Baggage A great big cart full of boxes. The cart had a small wheel in front and a large wheel on each side. Some of the boxes were covered with black plastic bags. Two boxes were not. They looked like carton boxes that you get at the supermarket. A large dark green suitcase was next to the great big cart. The person seated behind all the baggage wore a lilac-colored hoodie. Was it a man or a woman? The N train going to Manhattan was going very fast. It stopped at 34th Street Herald Square. The person didn’t move from the seat. He or she was going somewhere. Where?

My little One

January 24, 2012

 My little Pekingnese is dead and I will never forget him. I can never bring him back. I can never bring back the time—the 6 weeks—we had together. He was a well behaved stray dog. I gave him what I thought was a home. I left him in the care of someone and he was gone. It was unexpected. I miss him and I pray for him before I close my eyes at night. It is not enough. If I could have him back. But I can’t. He’s resting in Peace.

Feelings

January 24, 2012

Feelings

I have gotten older. Many years have passed. My heart still remembers. I feel the way I did then. Inside me, the experience—the great big experience—is as alive as it was in the 1980s. That was when I felt like a queen. That was when I was young for the first time in my life. I acted like a young person. I was a young woman and I loved it. After years of dowdy stuff, of not caring what I wore,  I dressed for someone. I wanted to please him. When I ran into him, I wanted him to love what he saw. I wanted him to notice me.

 

My Voice

January 23, 2012

My Voice My Voice is gone. Nobody hears me though I have shouted for so long. My face is gone too. Who is there to look at it? My body doesn’t exist either. It is not seen anywhere. My soul. There is only my soul. That is the only thing that I have left. That and all the words I have written, all the pages I have filled with the stories that interest me most

I loved Him

January 18, 2012

I Loved Him He was a priest and I loved him. I loved him more than I have ever loved any other man. We were young, he was slightly older than me. I was not too experienced in the ways of love and sex but I knew what I was feeling and it was delicious. I cared for another human being. I cared if he was sick or sad or happy. Everything about him interested me. He was irreplaceable in my life. The obstacles were many. Some had to do with the Catholic Church and its Celibacy Rule, others had to do with us. I am sorry that I never became a priest’s wife—a working priest’s wife.
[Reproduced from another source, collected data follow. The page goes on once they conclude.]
Si 10.768 5.076 6
Ru 1.196 5.922 6
Ru 8.375 5.922 6
Si -1.196 6.768 6
Si 5.982 6.768 6
Ru 3.59 7.614 6
Ru 10.768 7.614 6
Si 1.197 8.46 6
Si 8.375 8.46 6
Ru -1.196 9.306 6
Ru 5.982 9.306 6
Si -3.59 10.152 6
Si 3.59 10.152 6
Ru 1.197 10.999 6
Ru 8.375 10.999 6
Si 0 0 8.072
Si 7.179 0 8.072
Ru 4.786 0.846 8.072
Ru 11.965 0.846 8.072
Si 2.393 1.692 8.072
Si 9.572 1.692 8.072
Ru 0 2.538 8.072
Ru 7.179 2.538 8.072
Si 4.786 3.384 8.072
Si 11.965 3.384 8.072
Ru 2.393 4.23 8.072
Ru 9.572 4.23 8.072
Si 0 5.076 8.072
Si 7.179 5.076 8.072
Ru -2.393 5.922 8.072
Ru 4.786 5.922 8.072
Si 2.393 6.768 8.072
Si 9.572 6.768 8.072
Ru 0 7.614 8.072
Ru 7.179 7.614 8.072
Si -2.393 8.46 8.072
Si 4.786 8.46 8.072
Ru 2.393 9.306 8.072
Ru 9.572 9.306 8.072
Si 0 10.152 8.072
Si 7.179 10.152 8.072
Ru -2.393 10.999 8.072
Ru 4.786 10.999 8.072
Ru 8.408 0.802 10.13
Ru 1.211 0.859 10.121
Ru 3.618 2.524 10.12
Ru 10.793 2.477 10.148
Si 8.366 3.398 10.14
Ru -1.212 4.222 10.118
Ru 5.951 4.283 10.106
Ru 1.236 5.879 10.102
Ru 8.345 5.972 10.091
Ru 3.605 7.597 10.086
Ru 10.779 7.594 10.116
Si 1.196 8.458 10.13
Ru -1.229 9.342 10.1
Ru 5.975 9.312 10.112
Ru 1.16 11.044 10.097
Ru 8.375 10.992 10.104
Si 5.981 1.69 10.16
Si 1.194 3.401 10.239
Si 3.598 5.093 10.206
Si 10.776 5.084 10.168
Si -1.166 6.737 10.21
Si 5.992 6.772 10.221
Si 8.382 8.462 10.193
Si -3.608 10.18 10.233
Si 3.581 10.152 10.176
Si -1.203 11.821 10.243
Si 6.002 11.841 10.235
Si 13.199 1.673 10.256
Si 2.417 1.615 12.109
Ru 7.136 2.553 12.065
Si 12.003 3.375 12.133
Ru 9.551 4.27 12.053
Ru 0.057 7.644 12.082
Si -2.32 8.394 12.111
Si 4.717 8.525 12.125
Ru 2.342 9.307 12.077
Si 7.241 10.123 12.124
Si 4.806 3.412 12.151
Ru 2.47 4.176 12.241
Si 2.373 6.773 12.232
Si 9.542 6.776 12.177
Ru 7.138 7.635 12.247
Ru 9.605 9.282 12.23
Si 2.39 11.796 12.169
Ru 4.819 0.84 12.258
Ru 11.986 0.786 12.289
Si 9.494 1.792 12.271
Ru 0.069 2.597 12.299
Ru 11.933 5.921 12.264
Ru 4.776 6.037 12.254
Si 0.016 10.15 12.298
Ru -2.433 10.935 12.284
Ru 4.847 10.978 12.259
Si 7.217 4.989 12.469
Si -0.008 5.231 12.623
Si -0.034 0.086 12.743
C 9.6 1.578 14.205
C 9.159 0.144 14.282
C 11.092 1.517 14.335
C 10.433 9.028 14.33
C 11.506 0.169 14.435
C 1.163 2.573 14.42
C 2.358 3.438 14.382
C 1.916 4.783 14.399
H 12.427 4.756 14.441
C 6.951 5.349 14.368
C 5.446 5.474 14.386
C 5.082 6.843 14.398
C 7.432 6.776 14.375
C 6.322 7.651 14.389
C -2.666 9.8 14.365
C 9.358 9.941 14.425
C 5.51 11.154 14.401
C 4.965 0.932 14.533
H 3.921 1.267 14.528
C 0.01 3.381 14.485
C 0.423 4.83 14.473
C 11.774 5.628 14.54
C -2.974 11.172 14.488
H 10.396 7.988 14.635
C -4.473 11.347 14.559
H 3.386 11.714 14.65
H 11.651 2.362 14.733
H 9.848 4.44 14.73
H 2.525 5.617 14.745
H -1.724 9.344 14.666
H 1.204 1.562 14.802
H 9.066 2.292 14.842
H 3.325 3.1 14.752
H 4.808 4.687 14.786
H 8.417 7.029 14.761
H 4.138 7.238 14.774
H 6.358 8.66 14.788
H 8.373 9.654 14.792
H 2.504 0.03 14.947
H 5.968 2.948 14.854
H 5.469 10.185 14.893
H 7.625 11.706 14.95
H -0.914 3.044 14.951
C 5.938 1.889 15.089
H 7.405 4.681 15.112
C 10.471 5.252 15.113
H -0.116 10.607 15.128
C 0.445 11.531 15.247
H 0.008 5.453 15.271
H -1.109 7.162 15.332
H 14.306 0.058 15.438
C -2.066 6.655 15.451
C 6.709 1.247 16.03
C 1.494 11.719 16.117
C 10.244 5.997 16.246
C 11.381 6.864 16.457
H 7.513 1.692 16.617
H 1.92 10.965 16.779
H 9.373 5.93 16.899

I am thinking about all this because of an editorial in the NY Times on January 13th, 2012. It was called For Priests’ Wives, a Word of Caution. I think that in order to understand what it feels like, you have to live it. I did and I don’t regret my love. Someday all priests—not just former Episcopalians—will have wives, if that’s what they want.

N Sleeper

January 13, 2012

The N Sleeper
The man was stretched out on the seat, face up. His hair was all white. The wrinkles told of a hard life. On his head he wore a beret. The jeans were clean as was his dark winter jacket. The N train going to Manhattan made several stops. He kept sleeping. People came in and out. One person sat near him, another on the seat across from him. He didn’t hear or see a thing.

I Had To

January 13, 2012

I Had To I was all eyes, all heart and soul that hot Sunday afternoon. I looked at you as if I had known you forever. We understood each other without speaking, but I had to say it with words so there’d be no misunderstandings. The effect you had on me was something I had never experienced before. It took me by surprise and I had already spent too much time trying to deny it. At first I thought it was best to keep it from my self, to push it somewhere far. It was no use. The feeling wouldn’t go away. It begged me to acknowledge it. I had to tell you. I loved you. You were the only man I wanted.

Every Detail

January 9, 2012

Every Detail:

They are forever in my mind, the last hours of your life. I went to bed but sleeping was useless. You were there, on the cool bathroom tiles and you couldn’t sleep. I changed the bandage on your front legs every half hour as the vet had asked me to.  The house was too quiet, so I turned on the radio. I don’t remember what the talk show host was saying, but his voice kept me company. I didn’t want you to die. Two days earlier I had asked you to please hold on to life. I loved you and wanted you with me. But your illness wasn’t going to go away. You were in deep pain. I walked around the living room and looked out at the cars on the street. I forced myself to go back to the bathroom. It was your last castle. They were going to come for us early in the morning to take us to the vet’s office.

I Remember

January 7, 2012

I remember as if it were today. It was your last meal. I went to the supermarket on the next block to buy all the ingredients. I wanted the best for you—as always. Almost 5 years later, I can still see the face of the guy behind the green grocery counter. He weighed a plastic bag with carrots, some potatoes and strawberries. You loved strawberries. I had already gotten the meat—a thick slice of filet mignon. I paid at the checkout and went back to the apt. I didn’t want it to be your last night, but your illness was making you suffer. I took the meat out of the bag and went to the bathroom. It was a very hot summer and the vet advised me to keep you in a cool place, the coolest in the house. There you were, on the bathroom tiles. You could hardly move, but you looked up when you saw me. Here, I said, holding the meat. I am going to make this for you in a little while. You looked at the meat, then at me. You tried a smile. You ate everything like a man on death row.